The above justifies support for WOC, especially in life- and career-building environments like college. As we say in many of our programs at LCW, equity is about proving people the resources and support they need to succeed, whereas equality is providing everyone the same resources and support. But does everyone need the same things? Does everyone have the same experiences? Clearly not.

Also, just because you might have programs that are directed at certain identities (e.g., women) does not mean that those identities are privileged or that there are no programs for other identities. I‘m willing to bet that there are probably numerous similar programs or opportunities that are open to and geared towards ‘everyone’ at MIT. 

It’s also important to train talent management folks, senior leaders, and hiring managers that it’s about valuing diversity, not about excluding certain identities.  If you value diversity, you strive for non-homogeneity in your ranks, including your most senior ranks. This is a business strategy that is not illegal, or even discriminatory. If most of your leaders are currently white men, it is reasonable to want to increase the number of (obviously qualified) women and multicultural leaders – not because those identities are privileged, but because you want a heterogeneous workforce to reflect your communities and to derive the benefits of a diverse workforce. We need everyone – including people who are white and of course men of all backgrounds – to achieve our diversity and inclusion goals!


This HBR article written by NYU law professors earlier this year offers some very concrete and useful advice on how to approach training and programming in today’s environment:

  1. “Upshifting” (shifting from “cohorts to content”). Instead of limiting participation in DEI programs to members of particular cohorts, organizations can open participation to people of all demographic backgrounds who are committed to the content of the program. On May 22nd, MIT added the following language to its CRWN website: “While our program is designed to support and celebrate undergraduate women of Color, participation is open to all students regardless of race, gender, ethnicity, and national origin.”
  2. “Downshifting” (shifting from “cohorts to character”). Consider a candidate’s identity only where it speaks to their individual character. In the 2023 Supreme Court decision, which held that race-based affirmative action programs in college admissions processes violate the Equal Protection Clause of the 14th Amendment, the court noted that universities could still consider “an applicant’s discussion of how race affected his or her life, be it through discrimination, inspiration, or otherwise.” The same applies to employers – you could invite job or promotion candidates to submit an essay describing how their race and other aspects of identity have affected their lives. The employer could then consider those individual experiences when deciding which candidates have displayed resilience, determination, or other important leadership qualities.
  3. “Side-switching” (shifting from “cohorts to cohorts”). Shifting from cohorts protected by laws such as Title VII to cohorts that are not protected in such ways (for example, advancing socioeconomic diversity), provided the organization is not using the new cohort as a proxy for a protected one.
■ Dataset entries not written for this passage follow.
First-principles data

- monoclinic FeSc2Sn2 (#12): DFT-r2SCAN states at the Fermi level per eV per atom of its element (Sc 3d) 0.68, states at the Fermi level per eV per atom of its element (Fe 3d) 0.60, states at the Fermi level per eV per atom of its element (Sn 5s) 0.010, states at the Fermi level per eV per atom of its element (Sn 5p) 0.15
- triclinic Ag9BS6 (#1): r2SCAN with spin–orbit coupling valence spin splitting 35 meV, conduction spin splitting 0.00 meV, conduction spin splitting coefficient α 0.06 eV Å
- orthorhombic HfNbP (#62): DFT-r2SCAN (remark: metallic, and in good metals electrons carry most of the heat) bulk over shear modulus 1.73, longitudinal sound speed 5.75 km/s, transverse sound speed 3.28 km/s, mean sound speed 3.65 km/s, Debye temperature 425 K, minimum lattice thermal conductivity 1.0 W/(m K)
- hexagonal FeGe2Zr6 (#189): DFT-r2SCAN log moment slope with log volume 4.42, hydrostatic bulk modulus 106 GPa
- TlCu2SnF8 (P-1): DFT-r2SCAN sizes of spin moments (with spin-orbit coupling, Cu) 0.42 μB, net spin moment (with spin-orbit coupling) 1.00 μB per formula unit
- orthorhombic Al2BaO4 (#19): DFT-r2SCAN energy of formation -3.3 eV per atom [measured: Al2BaO4 (P63): formation enthalpy = -2324 kJ/mol, or -3.441 eV/atom (298 K, Kubaschewski's thermochemical tables)]
- orthorhombic GeRh5Sn2 (#55): DFT-r2SCAN states at Fermi level with spin-orbit coupling 0.81 per eV per atom
- monoclinic CrF6Tl3 (#14): r2SCAN+U site moments (Cr) 2.41 μB
- Sc4CuAu3 (R-3m): DFT-r2SCAN reflectance (450 nm) 28 %, reflectance (550 nm) 30 %, reflectance (633 nm) 49 %, reflectance (650 nm) 52 %
- orthorhombic Li4PbSnSr2 (#25): DFT-r2SCAN calculated band gap 0.0 eV
- tetragonal Br4Cs2HfI2 (#139): r2SCAN+rVV10 electron mass (in the ab plane) 2.0 m_e, electron mass (along c) 0.91 m_e
- monoclinic AgBiO2 (#11): r2SCAN+rVV10 hole mass (along b) 0.94 m_e, hole mass (at 3° from the normal to the bc plane) 1.2 m_e, hole mass (at 3° from c) 4.2 m_e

It’s important for DEI initiatives to be inclusive and considerate of the perspectives and needs of all employees, regardless of their race or ethnicity. This can involve fostering open dialogue, providing opportunities for diverse voices to be heard, and actively engaging with communities to understand their concerns and priorities.

It’s true that focusing solely on differences can sometimes lead to feelings of disconnection or even division. However, DEI is ultimately about recognizing and valuing the unique perspectives and experiences that everyone brings to the table, while also striving for equity and inclusion for all.